The final feature vector concatenates all four: mel_spec.flatten() + envelope + centroid + delta.flatten() → ~3100 features per keystroke.

Why not MFCC?

MFCCs (Mel-Frequency Cepstral Coefficients) are the standard in speech recognition — they apply a DCT to decorrelate the mel bands. For keystroke recognition, we found that the raw mel spectrogram + delta features work well enough, and the implementation is simpler (no librosa dependency). If you want to experiment, see the Alternatives section.

6. Data Collection

Two collection methods are provided, each with different strengths:

6.1 Per-Key Collection (`collect_keystrokes.py`)

Press each key 20+ times in isolation. Simple but produces "robotic" data:

python collect_keystrokes.py --gain 10 --keys abcdefghij --presses 30

Features:

Mic check at startup — shows live level meter, warns if signal is weak
Live progress bar with SNR per detection
80 Hz high-pass filter applied during recording
Per-key summary with average SNR

6.2 Typing Practice (`typing_practice.py`)

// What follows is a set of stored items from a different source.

DFT results

## Ti2Pt6Cu3Ag (space group Cm)
r2SCAN results
energy of formation: -0.56 eV per atom

## ordered VSnS0.5Se3.5 (space group Cm)
r2SCAN results
remark: doubtful: it includes the strain energy of another functional's geometry
energy of formation: -0.57 eV per atom

## Cu4PtCo (space group P-3m1)
HSE06 results
remark: doubtful: it includes the strain energy of another functional's geometry
energy of formation: -0.04 eV per atom

## HfH2Se2 (space group C2/m)
r2SCAN+SOC results
remark: doubtful: it includes the strain energy of another functional's geometry
energy of formation: -0.92 eV per atom

## CaIrO3 (space group R-3)
HSE06 results
remark: doubtful: it includes the strain energy of another functional's geometry
energy of formation: -1.62 eV per atom

## BiPS (space group Pnma)
HSE06 results
remark: doubtful: it includes the strain energy of another functional's geometry
energy of formation: -0.03 eV per atom

## CdO (space group Pm-3n)
N12 results
energy of formation: -0.91 eV per atom
measured: CdO (fcc, Fm-3m): formation enthalpy -1.338 eV/atom (298 K)

## HfIrIn (space group P-62m)
PBEsol results
energy of formation: -0.59 eV per atom

## Ti2Ta3NbMn6 (space group I4mm)
MACE-MPA-0 (machine-learned potential) results
energy of formation: -0.29 eV per atom

## magnesium diiodide (space group P3m1), 2D sheet, layer number N = 1
PET-OMAD-S+D3(BJ) (machine-learned potential) results
energy of formation: -1.32 eV per atom

## YSeF (space group P63/mmc)
PET-MAD-S 1.6+D3(BJ) (machine-learned potential) results
energy of formation: -3.21 eV per atom

## Ru3Rh5 (space group Pmm2)
BEEF-vdW results
remark: doubtful: it includes the strain energy of another functional's geometry
energy of formation: 0.02 eV per atom

## Sn3Hf5B4N4 (space group Cm)
MS0 results
remark: doubtful: it includes the strain energy of another functional's geometry
energy of formation: -0.65 eV per atom

## ZnRhRuTi (space group P4mm)
rev-vdW-DF2 results
remark: doubtful: it includes the strain energy of another functional's geometry
energy of formation: -0.56 eV per atom

## Mg3Ca (space group P63/mmc)
PBEsol+D3(BJ) results
remark: doubtful: it includes the strain energy of another functional's geometry
energy of formation: -0.04 eV per atom

## V3Nb2Cr2 (space group C2/m)
HSE06 results
energy of formation: 0.33 eV per atom

## ordered Hf2.5Zr0.5Co2 (space group P4/mmm)
r2SCAN results
energy of formation: -0.33 eV per atom

## ScPd6Pb2 (space group P-62m)
r2SCAN results
energy of formation: -0.46 eV per atom

## Ca4Cd3HgGe4 (space group I-42m)
PBEsol results
energy of formation: -0.48 eV per atom

## Co3Sc6AsP2 (space group C2)
SevenNet-0 (machine-learned potential) results
energy of formation: -0.90 eV per atom

## MnAuO3 (space group P21/m)
r2SCAN+rVV10 results
remark: not the ground state; doubtful: it includes the strain energy of another functional's geometry
energy of formation: -1.13 eV per atom

## AuCuNi8 (space group C2/m)
PBEsol results
remark: doubtful: it relaxed to a cell whose proportions differ from the given one's by over 8%
energy of formation: 0.05 eV per atom

## In2Zn5TeSe7 (space group Cm)
PET-OMAD-S+D3(BJ) (machine-learned potential) results
energy of formation: -0.51 eV per atom

## ordered Sn0.2Ge0.8S0.2Te0.4Se0.4 (space group Pm)
r2SCAN results
remark: doubtful: it includes the strain energy of another functional's geometry
energy of formation: -0.13 eV per atom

Computed values

We ran PBEsol on the point defect S_Se (next to 1 Mn and 3 Sb) in Mn1 Sb4 Se7 in C2/m (1/21 substitution) (remark: not the ground state) and found that its net spin moment of the cell is 15 μB and its largest spin moment on one atom is 4.205 μB.
We ran r2SCAN on Fe substituting for Mg in Mg2C3 in Pnnm (1 in 16) and found that its net spin moment of the cell is 4 μB and its largest spin moment on one atom is 3.262 μB.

First-principles data

HfTi₂PdNi₃As₄ (Pm, #6) / DFT-HSE06 / atomic volume: 15.4 Å3/atom
RuCo₆ (C2/m, #12) / DFT-PBEsol / ΔHf: 0.12 eV/atom
Cd₅HgSe₃Te₃ (P3m1, #156) / SevenNet-l3i5 (machine-learned potential) / ΔHf: -0.47 eV/atom
SrPdSb (P6₃/mmc, #194) / DFT-r2SCAN / unit cell dimension a: 4.538 Å / c-axis length: 9.210 Å / crystallographic density Dx: 6.386 g/cm3 / mean nearest-neighbour (NN) spacing: 2.909 Å
LaZnGeI (R-3m), +3.6% biaxial strain in the (0001) plane, other dimensions held / rev-vdW-DF2 / strain energy per atom: 20.41 meV atom⁻¹ / mean biaxial stress (tension positive): 3.133 GPa
ordered HgSe₀.₇₅S₀.₂₅ (Pm, #6) / MVS / median photon energy of the optical transitions: 5.106 eV
HfSi (P6₃/mmc, #194) / DFT (LDA) / ΔHf: -0.12 eV/atom; vs experiment: HfSi (Pnma): formation enthalpy -34 kcal/mol, or -0.737 eV/atom (298 K, listed as formation energy)
HfZrCr4 (P-3m1) / MACE-MPA-0 (machine-learned potential) / ΔHf: -0.05 eV/atom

PBE0-D3(BJ)//ωB97X-D3(BJ) gives the gas-phase dissociative electron attachment e⁻ + MoCp2(OMe) → MoCp2⁻ + OCH3 (remark: not checked against measurements) a thermochemical onset at 0 K of 2.04 eV.

CCSD(T)//ωB97X-D3(BJ) predicts that the ion-pair process e⁻ + SnH3(SiH3) → [SnH3]⁻ + [SiH3]⁺ + e⁻ (gas phase) (remark: not checked against measurements) has a thermochemical onset at 0 K of 9.04 eV.

ωB97M-V//ωB97X-D3(BJ) gives the gas-phase electron-impact dissociative ionization e + AlHBr2 → AlHBr⁺ + Br + 2e (remark: not checked against measurements) a thermochemical onset at 0 K of 11.52 eV.

ωB97M-V//ωB97X-D3(BJ) gives the gas-phase DI process e⁻ + CuCl(OH2) → 2e⁻ + CuCl⁺ + H2O (remark: not checked against measurements) a thermochemical onset at 0 K of 11.19 eV.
First-principles data

SrLiNaSiO4 (I-4, #82) / DFT (LDA) / polycrystalline transverse sound velocity 3.662 km s⁻¹ / θ_D^el 539.5 K
VCuAuAgTe4 (P222, #16) / HISS / polycrystalline transverse sound velocity 1.405 km s⁻¹ / θ_D^el 149.0 K
NbTa2CN2 (Cm, #8) / SevenNet-l3i5 (machine-learned potential) / polycrystalline transverse sound velocity 3.870 km s⁻¹ / θ_D^el 572.3 K
Zn3Fe3Ru2OsTa3 (Imm2, #44) / PET-OMat-S (machine-learned potential) / polycrystalline transverse sound velocity 2.479 km s⁻¹ / θ_D^el 342.5 K
Cu5W (R32, #155) / DFT-HSE06 / polycrystalline transverse sound velocity 2.113 km s⁻¹ / θ_D^el 303.1 K
titanium orthosilicate (Cmmm, #65) / DFT-r2SCAN / polycrystalline transverse sound velocity 6.154 km s⁻¹ / θ_D^el 973.9 K
NaK2Br3 (Immm, #71) / vdW-DF / polycrystalline transverse sound velocity 1.895 km s⁻¹ / θ_D^el 192.6 K
ordered Al0.4Ga0.6N (Imm2, #44) / DFT-PBEsol / polycrystalline transverse sound velocity 4.696 km s⁻¹ / θ_D^el 698.6 K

Type natural phrases — pangrams, common words, key-focused drills:

python typing_practice.py --gain 10 --rounds 10

Features:

Shows phrases to type with green/red feedback
Records audio continuously + timestamps each keypress via raw terminal input
Mistyped keys are excluded from training
Produces more natural data — variable speed, finger transitions

Tip

Best approach: Use per-key collection for initial baseline, then augment with typing practice data. Both formats are loaded automatically by train_model.py.

6.3 Workflow: Collect on Pi, Train on Host

The Pi has the I2S mic but is slow for training (SVM with 3000+ samples and 3100 features takes minutes). The recommended workflow:

┌──────────────┐  scp   ┌──────────────┐  scp   ┌──────────────┐
│ Raspberry Pi │ ─────▶ │ Host PC      │ ─────▶ │ Raspberry Pi │
│              │        │              │        │              │
│ 1. Collect   │        │ 2. Train     │        │ 3. Inference │
│    data      │        │    model     │        │    (live)    │
└──────────────┘        └──────────────┘        └──────────────┘

Step 1 — Collect on Pi (has the I2S mic):

# On Pi
cd ~/embedded-linux/scripts/acoustic-keystroke
python collect_keystrokes.py --gain 10 --presses 30
python typing_practice.py --gain 10 --rounds 10

Step 2 — Train on host (faster CPU, more RAM):

# Copy data from Pi to host
scp -r pi@raspberrypi:~/embedded-linux/scripts/acoustic-keystroke/keystroke_data ./

# Train (much faster on host)
python train_model.py --augment keystroke_data

Step 3 — Deploy back to Pi:

# Copy model back to Pi
scp keystroke_model.pkl pi@raspberrypi:~/embedded-linux/scripts/acoustic-keystroke/

# Run inference on Pi
ssh pi@raspberrypi
cd ~/embedded-linux/scripts/acoustic-keystroke
python live_inference.py --gain 10

Tip

Quick iteration: Use rsync instead of scp to sync only changed files:

# Sync data from Pi
rsync -av pi@raspberrypi:~/embedded-linux/scripts/acoustic-keystroke/keystroke_data/ ./keystroke_data/
# Push model back
rsync -av keystroke_model.pkl pi@raspberrypi:~/embedded-linux/scripts/acoustic-keystroke/

6.4 Collection Tips

Place mic 5–10 cm from keyboard, same position each session
Mechanical keyboards produce stronger signals than membrane
Minimize background noise — fan, music, talking all hurt SNR
If SNR < 8x, move mic closer or increase --gain
Collect at least 30 samples per key for decent accuracy

7. Training the Classifier

Keystroke Feature Space — PCA projection

PCA projection of keystroke features from 5 keys (30 samples each). Each dot is one keystroke. Well-separated clusters (like 'a' vs 'space') are easy to classify; overlapping clusters would confuse the model. Right: average mel spectrogram per key shows why they cluster — each key has a distinct spectral signature. Run locally: python scripts/acoustic-keystroke/visualize_pipeline.py (requires scikit-learn)

7.1 The Pipeline

Training uses scikit-learn's Pipeline — a chain of preprocessing + classifier that ensures the same transformations are applied at training and inference time:

pipeline = Pipeline([
    ("scaler", StandardScaler()),   # normalize features to zero mean, unit variance
    ("clf", SVC(kernel='rbf', ...))  # the actual classifier
])

The StandardScaler is critical because our features have very different scales — mel spectrogram values are in dB (–100 to 0), centroids are in band indices (0–32), deltas are small differences. Without scaling, features with large numeric ranges dominate the classifier.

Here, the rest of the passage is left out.